* **Page excerpt**:
BEGIN

9. Power Analysis: Monte Carlo Simulation¶

Understanding Test Power¶

Power = Probability of rejecting $H_0$ when it is false

We want tests with:

Correct size (reject at stated significance level under $H_0$ )
High power (detect true effects)

Simulation Setup¶

Generate synthetic abnormal returns with known properties
Apply different tests
Measure rejection rates under $H_0$ (size) and $H_1$ (power)

def simulate_event_study(N: int, T_est: int, L_event: int,
                         true_car: float = 0.0,
                         sigma: float = 0.02,
                         event_variance_multiplier: float = 1.0) -> List[Dict]:
    """
    Simulate event study data for power analysis.
    
    Parameters:
    -----------
    N : int
        Number of events
    T_est : int
        Estimation window length
    L_event : int
        Event window length
    true_car : float
        True cumulative abnormal return (0 under null)
    sigma : float
        Residual standard deviation
    event_variance_multiplier : float
        Multiplier for event window variance (>1 means event-induced variance)
    
    Returns:
    --------
    List of simulated event results
    """
    results = []
    
    # True abnormal return per day (spread evenly)
    true_ar_daily = true_car / L_event
    
    for i in range(N):
        # Generate estimation period residuals
        est_residuals = np.random.normal(0, sigma, T_est)
        
        # Generate event window abnormal returns
        event_sigma = sigma * np.sqrt(event_variance_multiplier)

END

Give every parameter that the function simulate_event_study takes in the power analysis excerpt, with each parameter's type.

* **Dataset content**:
BEGIN

Measurements on CdCl2(H2O) (Pnma) find a formation enthalpy of -688.4 kJ/mol (298 K). Calculations on CdCl2·H2O (C2/m) with HSE06+D3 yield a formation energy per atom of -1.14 eV per atom.
Calculations on ScIrMo4O12 (scandium iridium molybdenum oxide) (Cmm2) with r²SCAN+U yield a mean atomic volume of 11.4 A^3/atom.
Calculations on Pr2O2(CN2) (P-3m1) with r2SCAN meta-GGA yield a K_0 of 113 GPa.
Calculations on AuSc15Ge8Se32 (C2/m) with HSE06 hybrid DFT yield a calculated VBM–CBM gap of 0.65 eV.
With r2SCAN meta-GGA, we obtain for scheelite-type NaBiW2O8 (I-4) a stabilisation energy of the self-trapped hole relative to the delocalised hole of 0.16 eV and a hole polaron level above the VBM of 1.33 eV.
With DFT (PBEsol), we obtain for CsSc3Te4 (P-3m1) a mean atomic volume of 29.6 A^3/atom.
With r2SCAN meta-GGA, we obtain for Ni2GaSi3 (nickel gallium silicide) (R-3m) a magnetic moment per atom of 0.00 μ_B/atom.
Calculations on ScTc2 intermetallic (Fd-3m) with r2SCAN meta-GGA yield a formation energy ΔE_cp relative to the most competing phases of 35 meV atom⁻¹.
Calculations on Li3TaPd3S4 (lithium tantalum palladium sulfide) (P-43m) with HSE06 hybrid DFT yield a calculated VBM–CBM gap of 1.48 eV.
Calculations on KCu3WS4 (potassium copper tungsten sulfide) (P2_1) (gap: HSE06, wavelength: 589, thickness: 500) with an independent-particle absorption spectrum (r²SCAN, shifted to HSE06's gap) yield a calculated energy of the absorption threshold above the fundamental gap of 0.96 eV, a refractive index at 589 nm of 2.66 and a double refraction for 589 nm light of 0.551.
With r2SCAN meta-GGA, we obtain for PaHfO4 (protactinium hafnium oxide) (P2/c) a mean atomic volume of 13.3 A^3/atom.
With r²SCAN+rVV10, we obtain for NaAgSc2O4 (P2/m) a mean atomic volume of 12.0 A^3/atom.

Simulation summary

alpha-Si3N4, ε_biax = -0.5% in the (0001) plane by r2SCAN meta-GGA -> calculated band gap 5.37 eV [experiment: unstrained Si3N4 (P31c): optical gap 5.6 eV (powder, diffuse reflectance edge)]
tetragonal Ta4VC5 (No. 139), uniaxial [100] strain of +2% by DFT (PBE) -> lattice constant c 22.05 Å, density 12.61 g/cm³, mean distance to the nearest neighbour 2.173 Å, shortest distance from V to its first shell of neighbours 2.139 Å, longest distance from V to its first shell of neighbours 2.233 Å, mean transverse strain -0.463 %
Fe8CoNi3 (P-3m1) by DFT (PBE) -> net magnetic moment 1.81 μB per atom
tetragonal TaSbO5 (No. 107) by DFT (PBE) (remark: without LO-TO splitting) -> highest zone-center phonon frequency 948 cm⁻¹
tetragonal CdZnS2 (No. 115), at a pressure of 4.5 GPa by HSEsol -> calculated band gap 2.64 eV
tetragonal TeMoO6 (No. 87) by PBE0@PBE -> calculated band gap 3.20 eV
GaP, sheet by PET-OMat-S (machine-learned potential) (remark: without LO-TO splitting) -> highest zone-center phonon frequency 426 cm⁻¹
monoclinic Ta3NbC4 (No. 15) by DFT (PBE) -> density of states within about 0.4 eV of the Fermi level 0.334 states/eV per atom, energy relative to the C2/m order with 42% unlike pairs 0.065 meV/atom
rhombohedral Ge4SnSe5 (No. 166) by DFT (PBEsol) -> formation energy -0.32 eV per atom
rhombohedral CoFe (No. 166) by DFT (PBEsol) -> volume 10.8 Å³ per atom [experiment: CoFe (Pm-3m): volume 11.66 Å³/atom (diffraction)]
tetragonal Sn2SSe (No. 123) by optB88-vdW -> volume 27.5 Å³ per atom
CuNi4FeS8 (F-43m) by DFT-LDA -> density of states within about 0.4 eV of the Fermi level 0.578 states/eV per atom
Bi3SbSe6, nanosheet by DFT (PBE) -> formation energy -0.32 eV per atom
HgNSe3 (C2/m) by PBE+D3(BJ) -> density of states within about 0.2 eV of the Fermi level 0.384 states/eV per atom
trigonal Hg3Zn3STe5 (No. 156) by HSE06 hybrid DFT -> calculated smallest direct gap 0.483 eV
triclinic Zn4SiGe3N8 (No. 1) by DFT (PBE) -> lattice constant a 5.469 Å, lattice constant b 5.504 Å, lattice constant c 6.402 Å, density 5.340 g/cm³, mean distance to the nearest neighbour 1.873 Å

r²SCAN with HSE06 band edges gives Gd on Ba's site in BaZr2F10 [C2/c] (remark: further charges may be stable; 4f levels left out) a donor ionization energy (0/+) of 1.97 eV.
First-principles data

We ran DFT (r2SCAN) on Sc₆Pd₅Sb in No. 65 and found that its Sc-3d N(E_F) per eV per Sc atom is 0.53, its Pd-4d N(E_F) per eV per Pd atom is 0.15, its Sb-5s N(E_F) per eV per Sb atom is 0.018 and its Sb-5p N(E_F) per eV per Sb atom is 0.11.
When MoCr₂PtN in No. 123 is calculated with DFT (r2SCAN), the Mo-4d N(E_F) per eV per Mo atom is 1.24, the Cr-3d N(E_F) per eV per Cr atom is 0.54, the Pt-5d N(E_F) per eV per Pt atom is 0.36 and the N-2p N(E_F) per eV per N atom is 0.11.
When LaScAu₄ in No. 123 is calculated with DFT (r2SCAN), the La-5d N(E_F) per eV per La atom is 0.65, the La-4f N(E_F) per eV per La atom is 0.12, the Sc-3d N(E_F) per eV per Sc atom is 0.73 and the Au-5d N(E_F) per eV per Au atom is 0.042.
When SrPtAg in No. 14 is calculated with DFT (r2SCAN), the Sr-4d N(E_F) per eV per Sr atom is 0.24, the Pt-5d N(E_F) per eV per Pt atom is 0.19 and the Ag-4d N(E_F) per eV per Ag atom is 0.029.
When TaNb6Ir in Cmmm is calculated with DFT (r2SCAN), the Ta-5d N(E_F) per eV per Ta atom is 0.83, the Nb-4d N(E_F) per eV per Nb atom is 0.70 and the Ir-5d N(E_F) per eV per Ir atom is 0.30.
We ran DFT (r2SCAN) on CrAu₃ in No. 139 and found that its Cr-3d N(E_F) per eV per Cr atom is 0.20 and its Au-5d N(E_F) per eV per Au atom is 0.043.
When Mg₃NiPd₁₂ in No. 123 is calculated with DFT (r2SCAN), the Ni-3d N(E_F) per eV per Ni atom is 1.61 and the Pd-4d N(E_F) per eV per Pd atom is 1.02.
When ScZr5N4 in C2/m is calculated with DFT (r2SCAN), the Sc-3d N(E_F) per eV per Sc atom is 0.19, the Zr-4d N(E_F) per eV per Zr atom is 0.65 and the N-2p N(E_F) per eV per N atom is 0.080.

[PET-OMat-S (machine-learned potential)] Ag2Al2S2TeSe (space group P1), P1 order with 58% unlike pairs: energy relative to the P1 order with 67% unlike pairs = 65.20 meV/atom
[DFT-LDA] CdAg2GeTe3S (space group Cm), Cm-ordered, unlike-pair fraction 67% (remark: doubtful: it includes the strain energy of another functional's geometry): energy relative to the P1 order with 67% unlike pairs = 2.710 meV/atom
[MACE-MPA-0+D3(BJ) (machine-learned potential)] In2MgSeSTe2 (space group P1), P1-ordered, unlike-pair fraction 50%: energy relative to the P1 order with 67% unlike pairs = 6.621 meV/atom
[HSE] Al2AgCuS3Te (space group Pm): energy relative to the P1 order with 67% unlike pairs = 74.37 meV/atom
[r2SCAN+D3(BJ)] Zr2HfS5Te (space group P1), P1-ordered, unlike-pair fraction 44%: energy relative to the P1 order with 67% unlike pairs = -0.019 meV/atom
[r²SCAN] In5As2P2Sb (space group P1), P1-ordered, unlike-pair fraction 56%: energy relative to the P1 order with 67% unlike pairs = 1.473 meV/atom
[PET-MAD-S 1.6+D3(BJ) (machine-learned potential)] AgCuGa2Te3Se (space group P1), P1 order with 50% unlike pairs: energy relative to the P1 order with 67% unlike pairs = 42.09 meV/atom
[Stillinger-Weber (force field)] Zn5Te2SSe2 (space group P1), P1-ordered, unlike-pair fraction 39%: energy relative to the P1 order with 67% unlike pairs = 1.555 meV/atom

Calculated properties

- Ta₂PdS₆ in No. 12, (001)-plane biaxial strain: +1.5%: rVV10 electronic density of states near the Fermi level (within about 0.2 eV) 0.102 states/eV per atom, energy relative to the unstrained structure 3.072 meV atom⁻¹, half-trace of the in-plane stress tensor (compression negative) 1.656 GPa
- Li₂PdIn in No. 216: PBEsol electronic density of states near the Fermi level (within about 0.2 eV) 0.371 states/eV per atom, average electron speed at the Fermi level 8.840 10⁵ m/s, G_H 22.45 GPa, Young's modulus E in the Hill approximation 60.70 GPa, C11 78.72 GPa, C12 62.92 GPa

DFT results

Within r²SCAN, Ca2Rh2B (C2/c) is found to have a Ca 3d partial density of states at the Fermi level per eV per Ca atom of 0.18, a Rh 4d partial density of states at the Fermi level per eV per Rh atom of 0.22 and a B 2p partial density of states at the Fermi level per eV per B atom of 0.29. monoclinic PtVGe (P21/m) was studied in r²SCAN, where its V 3d partial density of states at the Fermi level per eV per V atom equals 0.65, its Pt 5d partial density of states at the Fermi level per eV per Pt atom equals 0.23, its Ge 4s partial density of states at the Fermi level per eV per Ge atom equals 0.022 and its Ge 4p partial density of states at the Fermi level per eV per Ge atom equals 0.16.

With r²SCAN, we obtain for the (110) surface of Ra2BaTiO5 in P4mm (another cut) (remark: may be polar) a surface formation energy of 1.4 J/m^2.
As measured, LiInW2O8 (C2/c) has a density of 7.42 g/cm³ (X-ray density, X-ray diffraction). Calculations on LiInW2O8 in C2/c, no. 15 with r²SCAN yield a density ρ of 7.41 g/cc, a decomposition energy (negative if stable) of -37 meV atom⁻¹ and a cohesive energy (E_coh) of 5.84 eV per atom.
Experimentally, KPb2Cl5 (monoclinic, P21/c) has a density of 4.63 g/cm³. Calculations on KPb2Cl5 in I4/mcm with r2SCAN+rVV10 yield a density ρ of 4.89 g/cc, a decomposition energy (negative if stable) of 13 meV atom⁻¹ and a cohesive energy (E_coh) of 3.39 eV per atom.
With r²SCAN, we obtain for CsHoAl4C4 in P-3m1, no. 164 a cell volume per atom of 15 A^3/atom.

Simulation summary

NiCu3Al2 (P3m1); MGGAC; density of states within about 0.4 eV of the Fermi energy 0.477 states/eV per atom
tetragonal Ag2CuTiS4 (I-42m), Cr_Ti, 1 in 4; PBEsol; density of states within about 0.4 eV of the Fermi energy 0.460 states/eV per atom
MgSc3Fe8 (R3m), neutral Mg-on-Sc antisite (next to 12 Fe, 1 Mg and 3 Sc), 36-atom cell; PBEsol; density of states within about 0.4 eV of the Fermi energy 0.913 states/eV per atom; spin polarization near E_F -3.63 %; total magnetization of the cell 31.36 μ_B; highest spin magnetic moment among all atomic sites 1.625 μ_B
trigonal IrCoPbO6 (P312), Co_i^×, 27-atom cell; r²SCAN (remark: doubtful: the cells may be in different spin or electronic states, so their differences needn't come from the stated change); density of states within about 0.4 eV of the Fermi energy 0.343 states/eV per atom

DFT results

HSE06 (partly with r2SCAN force constants) + T-matrix and Boltzmann transport predicts that Sb on Al's site in zinc-blende AlAs [F-43m] (neutral, 1e20 defects/cm³) (remark: the same calculation in r2SCAN missed its lab check; from a small supercell, whose images affect the defect strongly; the force constants are rough) has a mean phonon-defect scattering rate (0.5 THz) of 0.40 ns⁻¹, a mean phonon-defect scattering rate (1 THz) of 20 ns⁻¹, a mean phonon-defect scattering rate (1.5 THz) of 280 ns⁻¹, a mean phonon-defect scattering rate (2 THz) of 95 ns⁻¹, a mean phonon-defect scattering rate (3 THz) of 79 ns⁻¹ and a mean phonon-defect scattering rate (4 THz) of 65 ns⁻¹.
First-principles data

## BeZnSTe(010) surface (Cm, No. 8), 5.8-Å-thick slab
DFT-LDA results
electron affinity: 4.12 eV

## HfO2 (P42/nmc), (100) surface, 8.8 Å film
GGA-PBE results
electron affinity: 1.75 eV
lab value: HfO2 (phase not stated): electron affinity 2.5 eV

Crystal, Space group, Functional, Correction by AFQMC to the volume [%]
simmonsite AlLiNa₂F₆, -, AFQMC on the volume (against r2SCAN), 0.5
BeLiSb, #186, AFQMC on the volume (against r2SCAN), -1.9
sodium nitrite, #44, AFQMC on the volume (against r2SCAN+rVV10), 2.5
tin(IV) fluoride, #139, AFQMC on the volume (against r2SCAN+rVV10), 0.6
GaAl3O6, R3, AFQMC on the volume (against r2SCAN), 0.8
titanium oxyfluoride, #127, AFQMC on the volume (against r2SCAN+rVV10), 0.8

{"compound": "ordered InSe0.5S0.5", "space_group": "R3m, rhombohedral", "method": "BLYP+D3(BJ)", "formation energy [eV/atom]": -0.65}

Simulation summary

According to DFT-HSE06, EuCaH2Br2 (space group P4mm) has a calculated band gap of 2.77 eV.
According to DFT-r2SCAN, SrSi6 (space group Cmcm) has a calculated band gap of 0.00 eV.
According to DFT-HSE06, In2SrBa2As4 (space group C2/m) has a calculated band gap of 0.73 eV.
At the DFT-HSE06 level, cobalt(III) phosphate (CoPO4) (space group P2_1) shows a calculated band gap of 3.00 eV.
According to DFT-HSE06, MgSb2Se4 (space group C2/m) has a calculated band gap of 1.27 eV.
At the r2SCAN+rVV10 level, IrY10Sb5 (space group Pmc2_1) shows a calculated band gap of 0.00 eV.
According to r2SCAN+U, Cs3Li2PuCl9 (space group P-3m1) has a calculated band gap of 1.18 eV.
At the DFT-r2SCAN level, Ba2Zn3In2 (space group C2/m) shows a calculated band gap of 0.00 eV.
At the DFT-HSE06 level, BaMnSe2O8 (space group R-3) shows a calculated band gap of 3.98 eV.
At the GW (G₀W₀@r2SCAN) level, SrVO6P (space group P2_1/c) shows a calculated band gap of 5.08 eV.
At the DFT-HSE06 level, NaAuS4O14 (space group P21/c) shows a calculated band gap of 3.67 eV.
According to DFT-r2SCAN, AlGaPt2Fe2Ti2 (space group P-4m2) has a calculated band gap of 0.00 eV.
At the DFT-HSE06 level, TlPbO(AsO4) (space group C2/c) shows a calculated band gap of 3.66 eV.
At the DFT-HSE06 level, CuClF (space group Pmmn) shows a calculated band gap of 3.26 eV.
At the DFT-HSE06 level, (N2H5)2(C6O4Cl2) (space group P2_1/c) shows a calculated band gap of 2.43 eV.
According to DFT-HSE06, pyrargyrite (silver orthothioantimonite) has a calculated band gap of 1.65 eV. As measured, it has a band gap of 1.9 eV (approximate).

END

* **Completed exercise**: N (int), T_est (int), L_event (int), true_car (float), sigma (float), event_variance_multiplier (float)